Time_bucket with excact number of samples

Jake · February 4, 2023, 9:56pm

Hi. I’m trying to figure out, whether it is possible (and makes sense) to use time_bucket to calculate the average for for instance 1 hour of sensor readings with the caveat that the average should only be calculated if there is exactly 60 samples in the bucket.

The sensors do their reading once per minute and in my case it doesn’t make sense to calculate the average if a sensor reading is missing.

I imagine it is doable using a combination of time_bucket, Postgres’ CASE and then COUNT = 60. But I am unsure as to whether this is an efficient and meaningful approach. Any inputs would be much appreciated.

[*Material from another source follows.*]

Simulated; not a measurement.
{"formula": "YAgW2O8", "space_group": "P2/c", "property": "spin–orbit splittings at the band edges", "method": {"name": "r²SCAN with spin–orbit coupling", "program": "dft", "known_error": "In our tests on 11 semiconductors with no atom heavier than tellurium, r²SCAN's split-off energies were typically 5% under the measured ones (in Carrier and Wei, arXiv:cond-mat/0403409), while its gaps are usually too narrow, and its spin splittings have had only one test against measurement (Sakano et al., arXiv:1205.3005)."}, "notes": ["The bands, and so the gap, were made self-consistent with spin–orbit coupling, with no atom moved.", "The crystal has an inversion, which with time reversal keeps every level twofold, so no band's spins are split.", "Coordinates of k are in the reciprocal axes of the conventional cell.", "The remaining notes are on the crystal's structure and ground state.", "r²SCAN puts Cu's and Ag's filled d levels too high, so such a compound's gap is typically 0.8 to 1.5 eV too narrow, and can close."], "structure": {"cell": {"a": 5.175, "b": 5.803, "c": 11.096, "beta": 113.39}, "sites": [["Ag", "2e", 0, 0.2076, 0.25], ["Y", "2f", 0.5, 0.7809, 0.25], ["W", "4g", 0.2597, 0.3188, 0.0094], ["O", "4g", 0.1349, 0.3917, 0.5932], ["O", "4g", 0.2492, 0.1105, 0.1241], ["O", "4g", 0.2879, 0.1309, 0.8873], ["O", "4g", 0.3814, 0.432, 0.3862]], "relaxed_in": "r²SCAN", "starting_structure": "a calculated one from the Materials Project"}, "values": {"r²SCAN_gap_without_the_coupling_eV": 2.23, "r²SCAN_gap_with_the_coupling_eV": 2.17, "valence_top_at": "zone-boundary point k = (0.5, 0.5, 0)", "conduction_bottom_at": "near k = (0.13, 0.5, −0.04)", "valence_spin_splitting_meV": 0, "valence_spin_splitting_coefficient_α_eV_Å": 0, "conduction_spin_splitting_meV": 0, "conduction_spin_splitting_coefficient_α_eV_Å": 0}, "ground_state": {"method": "r²SCAN", "program": "dft", "energy_above_hull_meV_per_atom": 24, "magnetic_order": "none"}, "notes_on_the_results": {"notes": ["Without the coupling, neither edge is a threefold level that lies clear of the other bands, so no split-off energy is given.", "The remaining notes are on the crystal's structure and ground state.", "The crystal lies 24 meV per atom above another structure of this formula, one from the Materials Project in space group C2/m."]}, "run_times": {"this_property": ["r²SCAN+SOC single point with band energies (24 atoms, 36 k-points, with a search for the band edges over many further k-points): 17 s on 16 vCPUs (AMD EPYC)."]}}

noctarius · February 5, 2023, 8:17am

I guess if your use case requires exactly 60 samples per bucket, I’d cladd a count aggregation and have a filter clause on it, removing all result rows which are not made off of 60 samples.

davidkohn · February 5, 2023, 5:23pm

I think there are a couple answers here, if you just want to do this, you can do it with a count and a HAVING clause like so:

SELECT time_bucket('1 hour', time) as bucket, avg(foo), count(foo) 
FROM bar
WHERE id = 'x'
GROUP BY bucket
HAVING count(foo) = 60;

But that leaves the question of why you want to do this. Is it because you might be missing data? If it’s only a few points it might not matter for the average, but you can also use a time weighted average , which will account for measurements being valid for more time if you miss messages and if you use ‘Linear’ weighting you can linearly interpolate between the measurements you have.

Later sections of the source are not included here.